RICHARD A. RASMUSSEN: Yeah!!!!!!!!!!!!!!!!!
Jerry Delvecchio: Ditto.
Leon Franklin: How am I going to wait until June 24?!?
RICHARD A. RASMUSSEN: This has made my Compuserve membership worthwhile!
WizOp Wilma: Leon--Great! You'll have to come and play with us again sometime!
A. Wei: This is the first one I've stayed through.
Mark Bennett: Oh well, bye everyone - I'm off back to bed (3:45 AM over here in the UK!)
RICHARD A. RASMUSSEN: It seemed slow to me also.
Leon Franklin: Bye Mark!
SysOp Adrienne C.: g'night Mark!
Nan: I saw the third Ringworld book in Barnes and Nobles here recently!
A. Wei: What's the name of the new Ringworld book?
Robert KvH: And you didn't buy it?
Lou Mills: I I saw it in B. Dalton
Chris Hart: Can someone tell me how to break into the revenge of the patriarch cd game color coded cable trap if one has lost the book... I wish I had joined this conference earlier. My first, and I am a fan of all of Larrys work.
Nan: My Mac card died - no money!
A. Wei: As far as I remember, you really do need the book. Let me see if I can find it.
RICHARD A. RASMUSSEN: where are you at Nan?
Nan: Pennsylvania, with a Watch Parrot (Dolci the Nanday Conure) on my shoulder.

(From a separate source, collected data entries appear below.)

Computed values

CsAuTe (Pmma) / DD-r2SCANH with spin-orbit coupling / lowest direct band-to-band transition energy minus band gap in DD-r2SCANH: 0.00 eV
CsSi4(SeH)3Se7 (R3) / DD-r2SCANH with spin-orbit coupling / lowest direct band-to-band transition energy minus band gap in DD-r2SCANH: 0.11 eV
BaZrN2 (P4/nmm) / DD-r2SCANH with spin-orbit coupling / lowest direct band-to-band transition energy minus band gap in DD-r2SCANH: 0.00 eV
RaZrO₃ (Pm3̄m) / DD-r2SCANH with spin-orbit coupling / lowest direct band-to-band transition energy minus band gap in DD-r2SCANH: 0.01 eV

DFT results

Within r²SCAN+rVV10, InAlN2 (space group I-42d) is found to have a magnetic moment of 0.00 μ_B/atom.

hexagonal triiron nitride (space group P6_322, hexagonal) was studied in r²SCAN, where its heat of formation equals 0.01 eV/atom.

Within G₀W₀@r²SCAN, before the exciton, orthorhombic KLi2P (space group Pmmn, orthorhombic) is found to have a one-shot GW bandgap before subtracting the exciton binding energy of 2.21 eV.

Within r²SCAN, ScZnAl (space group P4122) is found to have a density ρ of 4.42 g cm⁻³, an atomisation energy per atom of 3.50 eV/atom and a density of states at the Fermi energy of 0.80 per eV per atom.

NaLiO (space group R-3) was studied in r²SCAN, where its magnetic moment equals 0.00 μ_B/atom.

rhombohedral HfMn3Rh3Pd (space group R-3m, rhombohedral) was studied in r²SCAN, where its maximum magnetic moment on an individual atom equals 4.06 μ_B, its volume magnetization μ_0M equals 1.35 T, its modulus of the electron spin polarization P(E_F) equals 19 % and its min(E_non-FM) − E_FM equals 22 meV per magnetic atom.

Li4CoTiO6 (space group C2) was studied in r²SCAN+U, where its magnetic moment equals 0.00 μ_B/atom.

Within r²SCAN, tetragonal Li2WSe4 (space group I-42m, tetragonal) is found to have a magnetic moment of 0.00 μ_B/atom.

CoFeO(PO4) (space group C2/c) (transition: Néel) was studied in r²SCAN+U fit to orders, where its molecular-field Néel point (fit to ordered spin states) equals 406 K, its θ_CW (fit to energies of magnetic configurations) equals -275 K, its spin-wave bandwidth from exchange constants fitted to magnetic orderings equals 58 meV and its magnon velocity v_m by energy-mapping analysis equals 16.3 km s⁻¹.

Within r²SCAN, orthorhombic Y2FeN3 (space group Immm, orthorhombic) is found to have a volume per atom of 12.6 Å³ per atom.

monoclinic LiBC2O6 (space group C2, monoclinic) was studied in r²SCAN+D4, where its theoretical lowest direct bandgap equals 6.20 eV.

Within GGA-PBE, hexagonal FeTa3S6 (space group P6_322, hexagonal) is found to have a volume per atom of 16.7 Å³ per atom.

Within GGA-PBE, cubic BaNdV2O6 (space group Fm-3m, cubic) (NM calculation) is found to have a density ρ of 6.69 g cm⁻³ and a density of states at the Fermi energy of 0.45 per eV per atom.

Within GGA-PBE, NiFeN (space group P4/mmm) is found to have a volume per atom of 9.6 Å³ per atom.

Ba2OICl (space group C2/m) was studied in r²SCAN+rVV10, where its heat of formation equals -2.74 eV/atom.

Within r²SCAN, triclinic NiCr2S2Cl4 (space group P-1, triclinic) is found to have an energy separation between spin-up and spin-down conduction band minima of 0.94 eV.

Within HSE06, rhombohedral Tl2MnS6 (space group R-3, rhombohedral) is found to have an E_g^HSE06 of 1.17 eV.

tetragonal Cs2AgCuTe4 (space group I-4m2, tetragonal) was studied in r²SCAN, where its volume per atom equals 35.2 Å³ per atom.

Within r²SCAN, orthorhombic Sc(CN2)Br (space group Pmma, orthorhombic) is found to have a heat of formation of -1.09 eV/atom.

Within r²SCAN+rVV10, Rb2Lu2TeS3 (space group R3m) is found to have a heat of formation of -1.96 eV/atom.

orthorhombic TiCuBe (space group Imma, orthorhombic) was studied in r²SCAN, where its K_0 equals 140 GPa.

hexagonal BaPd3Al2 (space group P6/mmm, hexagonal) was studied in r²SCAN, where its density ρ equals 7.32 g cm⁻³, its energy relative to competing phases equals 14 meV per atom, its atomisation energy per atom equals 4.39 eV/atom and its density of states at the Fermi energy equals 0.26 per eV per atom.

Within r²SCAN, tetragonal SrB2C2 (space group I4/mcm, tetragonal) is found to have a density ρ of 3.72 g cm⁻³, an energy relative to competing phases of 6 meV per atom and an atomisation energy per atom of 6.25 eV/atom.

tetragonal Rb2NiF5 (space group P4/mmm, tetragonal) was studied in r²SCAN+U, where its maximum magnetic moment on an individual atom equals 0.91 μ_B, its volume magnetization μ_0M equals 0.00 T and its min(E_non-FM) − E_FM equals -73 meV per magnetic atom.

cinnabar mercury telluride was studied in rVV10, where its volume per atom equals 32.8 Å³ per atom. As measured, HgTe (F-43m) has a volume of 33.50 Å³/atom (diffraction).

Within r²SCAN+U, LiCrF3 (space group Cc) is found to have a volume per atom of 11.3 Å³ per atom.

Within r²SCAN+U, orthorhombic LiNiFeO3 (space group Imm2, orthorhombic) is found to have a theoretical energy band gap of 2.06 eV.

Within r²SCAN+rVV10, Li2RuH8 (space group Cm) is found to have a density ρ of 2.34 g cm⁻³ and an atomisation energy per atom of 2.83 eV/atom.

Within r²SCAN, tetragonal K3NiO2 (space group P4/mmm, tetragonal) is found to have a magnetic moment of 0.00 μ_B/atom.

Within r²SCAN, Mn2Ir4ZnGa (space group P4/mmm) is found to have a magnetic moment of 0.00 μ_B/atom.

Within r²SCAN, rhombohedral Ba2FeTiO6 (space group R-3m, rhombohedral) is found to have a density ρ of 5.90 g cm⁻³, an energy relative to competing phases of 0 meV per atom and an atomisation energy per atom of 5.88 eV/atom.

KLi2TaO4 (space group Ama2) was studied in r²SCAN, where its electronic part of the relative permittivity at the r²SCAN level equals 2.76.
Crystal, Method, Remark, Result
gaseous Al(CH3O)(CH3)2, ωB97X-D3(BJ), -, dipole moment 1.07 D
gas-phase abstraction pathway from TiF₄ + SiH₃ to TiF₃ + SiH₃F, PBE0-D3(BJ)//ωB97X-D3(BJ), the same calculation in ωB97M-V missed its lab check on activation energies, "activation enthalpy at 298 K (from separated reactants, doublet path) 21.1 kJ/mol"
Calculated properties

reaction [MgF(H2O)5]⁺(aq) ⇌ [MgF(OH)(H2O)4](aq) + H⁺(aq) by r2SCAN-D4/SMD//B3LYP-D4 with no outer waters and a literature proton hydration energy (remark: the same calculation in ωB97M-V/SMD missed its lab check; the method's mean absolute error on like measurements is 4.0 log units) → pKa at 25 °C 15.0
loss of H⁺ and H2O from [Fe(C6H6O7)(H2O)4]⁺ to give [Fe(C6H5O7)(H2O)3] in water, ligand, in any protonation state: citrate by ωB97M-V/C-PCM//B3LYP-D4 with no outer waters and a literature proton hydration energy (remark: the same calculation in ωB97M-V/SMD missed its lab check) → pKa at 25 °C -3.9
aqueous-phase deprotonation reaction [Ga(H2PO4)(H2O)5]²⁺ → [Ga(H2PO4)(OH)(H2O)4]⁺ + H⁺, ligand, in any protonation state: phosphate by ωB97M-V/C-PCM//B3LYP-D4 with no outer waters and a literature proton hydration energy (remark: the same calculation in ωB97M-V/SMD missed its lab check) → pKa at 25 °C -7.5
reaction [SeO2(OH)]⁻(aq) ⇌ [SeO3]²⁻(aq) + H⁺(aq) by ωB97M-V/SMD//B3LYP-D4 with 12 explicit outer waters (remark: this method missed its lab check; the method's mean absolute error on like measurements is 1.6 log units) → pKa at 25 °C 8.5, standard Gibbs energy of reaction at 25 °C 48.3 kJ/mol
aqueous equilibrium [VOF3(OH)(H2O)]⁻ ⇌ [VO2F3]²⁻ + H2O + H⁺ by ωB97M-V/C-PCM//B3LYP-D4 with no outer waters and a literature proton hydration energy (remark: the same calculation in ωB97M-V/SMD missed its lab check) → pKa at 25 °C 7.0
acid–base equilibrium [Ru(NH3)2(H2O)4]³⁺ ⇌ H⁺ + [Ru(NH3)2(OH)(H2O)3]²⁺ in aqueous medium by r2SCAN-D4/SMD//B3LYP-D4 with no outer waters and a literature proton hydration energy (remark: the same calculation in ωB97M-V/SMD missed its lab check; the method's mean absolute error on like measurements is 4.0 log units) → pKa at 25 °C -5.7
aqueous-phase deprotonation reaction [Al(C2HO4)(H2O)4]²⁺ → [Al(C2O4)(H2O)4]⁺ + H⁺, ligand, in any protonation state: oxalate by PBE0-D3(BJ)/SMD//B3LYP-D4 with 12 explicit outer waters (remark: the same calculation in ωB97M-V/SMD missed its lab check; the method's mean absolute error on like measurements is 2.2 log units) → pKa at 25 °C -7.0
reaction [VOF4(H2O)]⁻(aq) ⇌ [VOF4(OH)]²⁻(aq) + H⁺(aq) by ωB97M-V/C-PCM//B3LYP-D4 with no outer waters and a literature proton hydration energy (remark: the same calculation in ωB97M-V/SMD missed its lab check) → pKa at 25 °C 13.8
aqueous hydrolysis step [Si(C6H4O2)2(OH)]⁻ + H2O → [Si(C6H4O2)2(OH)2]²⁻ + H⁺, ligand, in any protonation state: catecholate by ωB97M-V/C-PCM//B3LYP-D4 with no outer waters and a literature proton hydration energy (remark: the same calculation in ωB97M-V/SMD missed its lab check) → pKa at 25 °C 16.6
reaction [As(OH)2(H2O)]⁺(aq) ⇌ [As(OH)3](aq) + H⁺(aq) by DLPNO-CCSD(T)/CBS//B3LYP-D4 plus ωB97M-V/SMD solvation with no outer waters and a literature proton hydration energy (remark: the same calculation in ωB97M-V/SMD missed its lab check; the method's mean absolute error on like measurements is 4.4 log units) → pKa at 25 °C -9.0
reaction [Zn(C2H8N2)(H2O)4]²⁺ ⇌ [Zn(C2H8N2)(OH)(H2O)2]⁺ + H2O + H⁺ in aqueous solution, ligand, in any protonation state: ethylenediamine by ωB97M-V/SMD//B3LYP-D4 with no outer waters and a literature proton hydration energy (remark: this method missed its lab check; the method's mean absolute error on like measurements is 4.1 log units) → pKa at 25 °C 6.8, standard Gibbs energy of reaction at 25 °C 38.5 kJ/mol
ionization of [HfF(OH)3(H2O)2] in water to its conjugate base [HfF(OH)4(H2O)]⁻ and H⁺ by LC-ωPBE-D3(BJ)/SMD//B3LYP-D4 with no outer waters and a literature proton hydration energy (remark: the same calculation in ωB97M-V/SMD missed its lab check; the method's mean absolute error on like measurements is 4.1 log units) → pKa at 25 °C 9.5
ionization of aqueous H2SO3 to HSO3⁻ and H⁺, ligand, in any protonation state: sulfite by PBE0-D3(BJ)/SMD//B3LYP-D4 with 12 explicit outer waters (remark: the method's mean absolute error on like measurements is 1.6 log units) → pKa at 25 °C -0.8
aqueous equilibrium [RuF5(H2O)]²⁻ ⇌ [RuF5(OH)]³⁻ + H⁺ by ωB97M-V/SMD//B3LYP-D4 with 12 explicit outer waters (remark: this method missed its lab check; the method's mean absolute error on like measurements is 1.6 log units) → pKa at 25 °C 10.5, standard Gibbs energy of reaction at 25 °C 60.0 kJ/mol
aqueous-phase deprotonation reaction [Pd(C6H5N3)(H2O)3]²⁺ → [Pd(C6H4N3)(H2O)3]⁺ + H⁺, ligand, in any protonation state: benzotriazole by r2SCAN-D4/SMD//B3LYP-D4 with 12 explicit outer waters (remark: the same calculation in ωB97M-V/SMD missed its lab check; the method's mean absolute error on like measurements is 2.6 log units) → pKa at 25 °C 2.4
the aqueous equilibrium C6H20N4²⁺ ⇌ C6H19N4⁺ + H⁺, ligand, in any protonation state: triethylenetetramine by r2SCAN-D4/SMD//B3LYP-D4 with no outer waters and a literature proton hydration energy (remark: the same calculation in ωB97M-V/SMD missed its lab check; the method's mean absolute error on like measurements is 3.4 log units) → pKa at 25 °C 8.2
the aqueous equilibrium [Pd(OH)5(H2O)]⁻ ⇌ [Pd(OH)6]²⁻ + H⁺ by DLPNO-CCSD(T)/CBS//B3LYP-D4 plus ωB97M-V/SMD solvation with no outer waters and a literature proton hydration energy (remark: the same calculation in ωB97M-V/SMD missed its lab check; the method's mean absolute error on like measurements is 4.4 log units) → pKa at 25 °C 11.5
loss of H⁺ and H2O from [Cu(C2H7O7P2)(H2O)4]⁺ to give [Cu(C2H6O7P2)(H2O)3] in water, ligand, in any protonation state: 1-hydroxyethane-1,1-diphosphonate by ωB97M-V/SMD//B3LYP-D4 with 12 explicit outer waters (remark: this method missed its lab check; the method's mean absolute error on like measurements is 1.6 log units; a structure keeps a stray imaginary mode) → pKa at 25 °C -1.8, standard Gibbs energy of reaction at 25 °C -10.5 kJ/mol
reaction [WO(O2)(OH)2(H2O)2] ⇌ [WO2(O2)(OH)]⁻ + 2 H2O + H⁺ in aqueous solution, ligand, in any protonation state: peroxide by PBE0-D3(BJ)/SMD//B3LYP-D4 with no outer waters and a literature proton hydration energy (remark: the same calculation in ωB97M-V/SMD missed its lab check; the method's mean absolute error on like measurements is 4.1 log units) → pKa at 25 °C -2.0
reaction [VO2(OH)2]⁻(aq) ⇌ [VO3(OH)]²⁻(aq) + H⁺(aq) by r2SCAN-D4/SMD//B3LYP-D4 with 12 explicit outer waters (remark: the same calculation in ωB97M-V/SMD missed its lab check; the method's mean absolute error on like measurements is 2.6 log units) → pKa at 25 °C 5.8
the aqueous equilibrium [Cu(NO3)(H2O)3] ⇌ [Cu(NO3)(OH)]⁻ + 2 H2O + H⁺, ligand, in any protonation state: nitrate by r2SCAN-D4/SMD//B3LYP-D4 with no outer waters and a literature proton hydration energy (remark: the same calculation in ωB97M-V/SMD missed its lab check; the method's mean absolute error on like measurements is 4.0 log units) → pKa at 25 °C 5.3
aqueous-phase deprotonation reaction [Sn(OH)2(H2O)4]²⁺ → [Sn(OH)3(H2O)3]⁺ + H⁺ by ωB97M-V/C-PCM//B3LYP-D4 with no outer waters and a literature proton hydration energy (remark: the same calculation in ωB97M-V/SMD missed its lab check) → pKa at 25 °C -12.7
the aqueous equilibrium HCO3⁻ ⇌ CO3²⁻ + H⁺, ligand, in any protonation state: carbonate by LC-ωPBE-D3(BJ)/SMD//B3LYP-D4 with no outer waters and a literature proton hydration energy (remark: the same calculation in ωB97M-V/SMD missed its lab check; the method's mean absolute error on like measurements is 3.8 log units) → pKa at 25 °C 20.0
reaction [Zn(C2H7O7P2)(H2O)4]⁺(aq) ⇌ [Zn(C2H6O7P2)(H2O)4](aq) + H⁺(aq), ligand, in any protonation state: 1-hydroxyethane-1,1-diphosphonate by ωB97M-V/C-PCM//B3LYP-D4 with no outer waters and a literature proton hydration energy (remark: the same calculation in ωB97M-V/SMD missed its lab check) → pKa at 25 °C -1.9
reaction [TeOF4(OH)]⁻(aq) ⇌ [TeO2F4]²⁻(aq) + H⁺(aq) by r2SCAN-D4/SMD//B3LYP-D4 with 12 explicit outer waters (remark: the same calculation in ωB97M-V/SMD missed its lab check; the method's mean absolute error on like measurements is 2.6 log units) → pKa at 25 °C 4.6
loss of H⁺ and 2 H2O from [Ag(C3H4N2)(H2O)3]⁺ in water to give [Ag(C3H4N2)(OH)], ligand, in any protonation state: pyrazole by DLPNO-CCSD(T)/CBS//B3LYP-D4 plus ωB97M-V/SMD solvation with no outer waters and a literature proton hydration energy (remark: the same calculation in ωB97M-V/SMD missed its lab check; the method's mean absolute error on like measurements is 4.4 log units) → pKa at 25 °C 6.7
loss of H⁺ and 2 H2O from [Ag(NH2OH)(H2O)3]⁺ in water to give [Ag(NH2OH)(OH)], ligand, in any protonation state: hydroxylamine by LC-ωPBE-D3(BJ)/SMD//B3LYP-D4 with no outer waters and a literature proton hydration energy (remark: the same calculation in ωB97M-V/SMD missed its lab check; the method's mean absolute error on like measurements is 4.1 log units) → pKa at 25 °C 10.1
reaction [BF(OH)3]⁻(aq) ⇌ [BOF(OH)2]²⁻(aq) + H⁺(aq) by PBE0-D3(BJ)/SMD//B3LYP-D4 with no outer waters and a literature proton hydration energy (remark: the same calculation in ωB97M-V/SMD missed its lab check; the method's mean absolute error on like measurements is 4.1 log units) → pKa at 25 °C 32.0
the aqueous equilibrium [Pd(C3H4N2)(H2O)3]²⁺ ⇌ [Pd(C3H4N2)(OH)(H2O)2]⁺ + H⁺, ligand, in any protonation state: imidazole by LC-ωPBE-D3(BJ)/SMD//B3LYP-D4 with no outer waters and a literature proton hydration energy (remark: the same calculation in ωB97M-V/SMD missed its lab check; the method's mean absolute error on like measurements is 4.1 log units) → pKa at 25 °C 2.0
the aqueous equilibrium [Si(C2H3O2)(OH)3] + H2O ⇌ [Si(C2H3O2)(OH)4]⁻ + H⁺, ligand, in any protonation state: acetate by r2SCAN-D4/SMD//B3LYP-D4 with no outer waters and a literature proton hydration energy (remark: the same calculation in ωB97M-V/SMD missed its lab check; the method's mean absolute error on like measurements is 4.0 log units) → pKa at 25 °C 8.6
ionization of [HfCl2(OH)2(H2O)2] in water to its conjugate base [HfCl2(OH)3(H2O)]⁻ and H⁺ by PBE0-D3(BJ)/SMD//B3LYP-D4 with no outer waters and a literature proton hydration energy (remark: the same calculation in ωB97M-V/SMD missed its lab check; the method's mean absolute error on like measurements is 4.1 log units) → pKa at 25 °C 5.1
ionization of [Ti(C6H5O7)(OH)(H2O)2] in water to its conjugate base [Ti(C6H5O7)(OH)2(H2O)]⁻ and H⁺, ligand, in any protonation state: citrate by ωB97M-V/SMD//B3LYP-D4 with 12 explicit outer waters (remark: this method missed its lab check; the method's mean absolute error on like measurements is 1.6 log units) → pKa at 25 °C 4.2, standard Gibbs energy of reaction at 25 °C 23.9 kJ/mol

First-principles data

With transition-state theory on ωB97M-V//r2SCAN+rVV10, we obtain for the reaction [C4H9O3P]H* + HfI4 → [C4H9O3P]HfI3* + HI at a full inhibitor layer of butylphosphonic acid (bound by BuPO3H2 + OH* → PC4H10O3* + H2O; 3.4 per nm²), less one molecule per cell, on amorphous SiO2 with 4.1 OH per 100 Å² of surface (surface cell area 1.45 nm², p = 10 Pa) (remark: not checked against measurements; from a constrained structure, not a true saddle; one patch of a glass that a learned potential made; the products lie above the transition state; the slab has a lower form; with estimated vibrations) an Arrhenius activation energy for reaction from the adsorbed state (250 °C) of 0.60 eV, a base-10 logarithm of the unimolecular rate constant from the adsorbed state in s⁻¹ at 250 °C of 7.3 and a log10 of the reaction probability per impingement at T = 250 °C of 0.0.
Calculated properties

rosiaite-type PbSb2O6 was studied in HSE06, where its enthalpy of formation equals -1.40 eV per atom.
Within r²SCAN, OsV3Ta2 (R-3m) is found to have an enthalpy of formation of -0.37 eV per atom.
Nb31SrN32 (Pm-3m) was studied in r²SCAN, where its enthalpy of formation equals -1.09 eV per atom.
Li2B (P-3m1) was studied in r²SCAN, where its enthalpy of formation equals -0.12 eV per atom.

Leon Franklin: I guess I'll go to Barnes and Noble tomorrow...I have no patience!
Dana Hague: Me too.....
RICHARD A. RASMUSSEN: Florida, but i have a Barnes&Noble down the street. I'll be there at lunch tomorrow!
Leon Franklin: Anyone care to divulge his or her favorite Niven story?
John Gwinner/VisNet, In: Tough one ...
Leon Franklin: I think mine is Footfall.. tough decision though~!
John Gwinner/VisNet, In: probably Protector
WizOp Wilma: The cover of Ringworld Throne is really neat! It was done by Barclay Shaw if the name means anything to anyone.
RICHARD A. RASMUSSEN: The Ringworld books
Nan: Easy - The Coldest Place - first one I ever read. Second would be A Gift From Earth
A. Wei: Chris Hart, the code changes every game, so you will probably need the book.
Olivier Fabian: a world out of time was good too
Leon Franklin: A world out of Time was excellent!
Dana Hague: Possibly the one with the line, "Admiral Heinlein doesn't allow the Russians to build rockets".....
RICHARD A. RASMUSSEN: I also liked that story about the Neutron Star and Beowolf S.
Nan: Brain infarct - which one was "A Wrld out of time"?
Leon Franklin: Hard to argue with any of these choices...Wish he could write them as fast as I read them!
Chris Hart: To A. Wei, Thanks, such is life, I like books better most of the time anyway.
RICHARD A. RASMUSSEN: I hope he writes more Known Space stuff
Leon Franklin: JB Corbell was frozen and awakened in the future.. to be drafted as a starship pilot!
Nan: Ok! Yeah, that was great!
RICHARD A. RASMUSSEN: i remember that, he didn't have much choice right?
Olivier Fabian: the computer got him
Nan: I also like _Descent of Anasazi_ although I don't know many who agree with me on that....
Leon Franklin: Nan.. he went to the galactic core and came back about 2 million years later (courtesy of relativity)
Olivier Fabian: he wanted 70.000 years 'only'
Leon Franklin: I thought Descent was good...I really didn't get the point of Achilles Choice.
RICHARD A. RASMUSSEN: Good night All, see you at the bookstore tomorrow....
Nan: Well, I gotta go! Been a long day....
Leon Franklin: So long Richard & Nan
WizOp Wilma: Night Nan! And thanks for coming!
Olivier Fabian: Bye everybody
Jerry Delvecchio: Bye all!
SysOp Adrienne C.: Nighters, everyone!
WizOp Wilma: I'm outta here too folks! Have a good week all and thanks for coming!